Fraud by government contractors and vendors is all too common, and attempts, particularly by local governments, to spot or prevent it often fall short due to limited funds and staff with too much work and not enough time.
Governments seeking an alternative to a too-often-underfunded inspector general's office, an overburdened contract-compliance unit or an audit staff focused only on internal operations may want to consider an independent monitor. A monitor can keep a watchful eye on contractors and slam the door on potentially unscrupulous vendors before they have an opportunity to engage in fraud.
In the past, independent monitors have been reserved for corporate deferred-prosecution agreements, allowing a business to avoid prosecution after law enforcement has exposed fraud or serious compliance violations. But why wait for the fraud to occur? For governments, it's far better to take a proactive approach and avoid reputation-damaging news about wasted tax revenue.
In considering the independent-monitor approach, it's important for governments to analyze their history. What problems have occurred in the past? Do staff members feel ill-equipped to effectively and efficiently respond to complaints? Would an audit by a funding source reveal agency wrongdoing? If so, a monitor may be the answer to these concerns.

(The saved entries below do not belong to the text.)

{"formula": "polar orthorhombic (Pca21) Hf0.5Zr0.5O2 with Ca on 3.12% of the cation sites and compensating vacancies on 1.56% of the O sites", "case": "(111) film at +1% biaxial strain, one quasi-random Zr16Hf15CaO63 cell", "xc": "PBEsol", "remark": "not checked against measurements", "mean static relative permittivity at constant strain": 25.4, "out-of-plane static relative permittivity of the film, strain-clamped": 25.0, "average high-frequency dielectric constant ε∞": 5.26, "static dielectric tensor component ε11 at fixed strain, with 1 along the long axis a": 21.9, "ε22^S (static)": 27.5, "static dielectric constant along the polar c axis at fixed strain": 26.8}
{"formula": "Hf0.5Zr0.5O2 (polar orthorhombic Pca2₁) doped with Ca on 9.38% of the cation sublattice and charge-balanced by vacancies on 4.69% of O sites", "case": "fully relaxed, single Zr15Hf14Ca3O61 SQS", "xc": "r²SCAN", "remark": "the polar phase is strongly distorted; a more distorted form of the stress-free polar phase is lower; linear only in small fields", "mean static relative permittivity at constant strain": 28.8, "static dielectric tensor component ε11 at fixed strain, with 1 along the long axis a": 21.2, "ε22^S (static)": 25.2, "static dielectric constant along the polar c axis at fixed strain": 39.8}
{"formula": "polar orthorhombic (Pca21) HfO2 with La on 6.25% of the cation sites and Nb on 6.25% of the cation sites", "case": "(001) film, biaxial strain ε = -2%, one quasi-random cation arrangement in a Hf28La2Nb2O64 cell", "xc": "r²SCAN", "remark": "not checked against measurements", "mean static relative permittivity at constant strain": 22.5, "out-of-plane static relative permittivity of the film, strain-clamped": 23.9, "average high-frequency dielectric constant ε∞": 4.84, "static dielectric tensor component ε11 at fixed strain, with 1 along the long axis a": 19.8, "ε22^S (static)": 23.9, "static dielectric constant along the polar c axis at fixed strain": 23.9}
{"formula": "TiO2 (rutile, 12 f.u.) with Ga-for-Ti substitution (×3) and interstitial Ga (×1)", "case": "minimum-energy configuration among those tried, relaxed to σ = 0, SG P1, ideal rutile axes a ≤ b, one domain, 0 K, constant strain", "xc": "PBEsol", "remark": "the same calculation in r2SCAN+rVV10 missed its lab check; the rutile cell can't hold a distortion that may lower it; undoped rutile TiO2 comes out much too soft", "average static dielectric constant": 66.6, "static relative permittivity along the a axis": 54.6, "total (electronic + ionic) dielectric constant along b": 52.9, "c-axis static dielectric constant": 92.4}
{"formula": "monoclinic (P21/c) HfO2 where La occupies 3.12% of the cation sites and F occupies 1.56% of the anion sites", "case": "fully relaxed, single Hf31LaO63F SQS", "xc": "r2SCAN+rVV10", "mean static relative permittivity at constant strain": 17.6, "lowest principal static dielectric constant at constant strain": 14.4, "intermediate principal clamped static permittivity ε^S": 18.4, "highest principal static k value at fixed strain": 19.9}
{"formula": "O-deficient, Ca-doped monoclinic HfO2 (P21/c), 6.25% of cation sites holding Ca and 3.12% of O sites empty for charge neutrality", "case": "epitaxially strained to the (111) plane of the polar phase at +2% biaxial strain, in its own lowest-energy orientation, single Hf30Ca2O62 SQS", "xc": "r2SCAN+rVV10", "remark": "not checked against measurements", "mean static relative permittivity at constant strain": 17.8, "out-of-plane static permittivity at fixed strain, long axis about 55° and twofold axis about 55° from the film normal, with the normal inside the obtuse monoclinic angle": 18.2, "average high-frequency dielectric constant ε∞": 4.58, "lowest principal static dielectric constant at constant strain": 15.3, "intermediate principal clamped static permittivity ε^S": 18.4, "highest principal static k value at fixed strain": 19.7}
{"formula": "Ca-doped, O-deficient tetragonal ZrO2 (P42/nmc) with Ca on 3.12% of cation sites and compensating vacancies on 1.56% of O sites", "case": "epitaxially strained to the (111) plane of the polar phase at 0% biaxial strain, in its own lowest-energy orientation, single Zr31CaO63 SQS", "xc": "LDA", "remark": "the same calculation in r2SCAN+rVV10 missed its lab check", "mean static relative permittivity at constant strain": 39.9, "clamped out-of-plane static dielectric constant, with the fourfold axis tilted about 55° from the normal": 38.0, "lowest principal static dielectric constant at constant strain": 21.4, "intermediate principal clamped static permittivity ε^S": 48.9, "highest principal static k value at fixed strain": 49.4}
{"formula": "TiO2 (anatase, 16 f.u.) with 2 of the Ti sites occupied by Sc and 1 of the O sites vacant", "case": "lowest arrangement found, stress-free, space group Pm, the ideal anatase cell's axes a ≤ b, single domain at 0 K and fixed strain", "xc": "LDA", "remark": "the same calculation in r2SCAN+rVV10 missed its lab check", "average static dielectric constant": 38.4, "static relative permittivity along the a axis": 45.7, "total (electronic + ionic) dielectric constant along b": 47.4, "c-axis static dielectric constant": 22.3}
{"formula": "m-phase HfO2 (P21/c) with a silicon content of 6.25% of all cations", "case": "epitaxially strained to the (001) plane of the polar phase at -1% biaxial strain, in its own lowest-energy orientation, single Hf30Si2O64 SQS", "xc": "r2SCAN+rVV10", "remark": "not checked against measurements; the monoclinic phase is strongly distorted", "mean static relative permittivity at constant strain": 18.4, "out-of-plane static permittivity at fixed strain, long axis along the film normal and twofold axis in plane": 16.3, "average high-frequency dielectric constant ε∞": 4.49, "lowest principal static dielectric constant at constant strain": 15.6, "intermediate principal clamped static permittivity ε^S": 17.4, "highest principal static k value at fixed strain": 22.1}
{"formula": "ZrO2 (polar orthorhombic Pca2₁) doped with Zn on 3.12% of the cation sublattice and charge-balanced by vacancies on 1.56% of O sites", "case": "fully relaxed, single Zr31ZnO63 SQS", "xc": "HSE06", "mean static relative permittivity at constant strain": 24.8, "static dielectric tensor component ε11 at fixed strain, with 1 along the long axis a": 20.7, "ε22^S (static)": 26.3, "static dielectric constant along the polar c axis at fixed strain": 27.3}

But how can a government with limited funds and a host of programs to service afford to fund an independent-monitor program? The answer is that they can pass the cost on to the contractors themselves. They can build a provision into their requests for proposals and inform potential vendors that they will bear the cost of the monitoring, and vendors can then build the cost into their bids.

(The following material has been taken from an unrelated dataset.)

Calculated properties

Compound  Symmetry  Functional  Result
triclinic GaPO3Se  P1, no. 1  r2SCAN  effective hole mass 18° away from the [101] direction 2.7 mₑ; hole mass 15° off the (010) normal 4.8 mₑ; hole eff. mass (25° from a) 14 mₑ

So instead of increasing long-term budget allocations to properly fund oversight offices, expenditures will increase incrementally and only on matters that warrant further inspection. Once in place, the monitor reports to appropriate staff inside the government agency who can review any significant findings, report to management if necessary and determine the proper course of action.
To start, though, governments should follow a couple of straightforward guidelines for developing a successful independent-monitoring program:
• When issuing requests for qualifications for independent monitors, governments should evaluate respondents based on their neutrality, objectivity and professionalism. Then evaluators can create a pool of qualified service providers -- preferably numerous vendors in each service area. A few red flags to watch out for include respondents that would likely have conflicts with the engagements needing monitoring, inexperienced respondents and vendors that have other business with the governmental agency.
• Governments also should provide the contractor with a list of approved and available professional service firms and let them select one, subject to the government's approval. After a conflicts check to ensure that there are no hidden relationships, the monitor can begin the engagement with a scope of work written by the government.
So what's the return on investment for governments? An effective independent monitoring program can investigate bribery and kickback allegations, ethics policy violations, compliance with minority and women-owned business participation requirements, overbilling, false claims and a myriad of other potential schemes. For example, an independent monitor could require a contractor in an industry known for wining and dining public officials to allow the monitor to review all relevant employee expense reports. This drastically decreases the potential for fraud in this area.
As governments increasingly face tighter budgets and increasing pressure to protect taxpayer dollars, it's crucial that they identify ways to put fraud checks in place across all levels of their organizations. Employing independent monitors is a cost-effective way to help ensure that governments focus on their primary mission: better serving their constituents.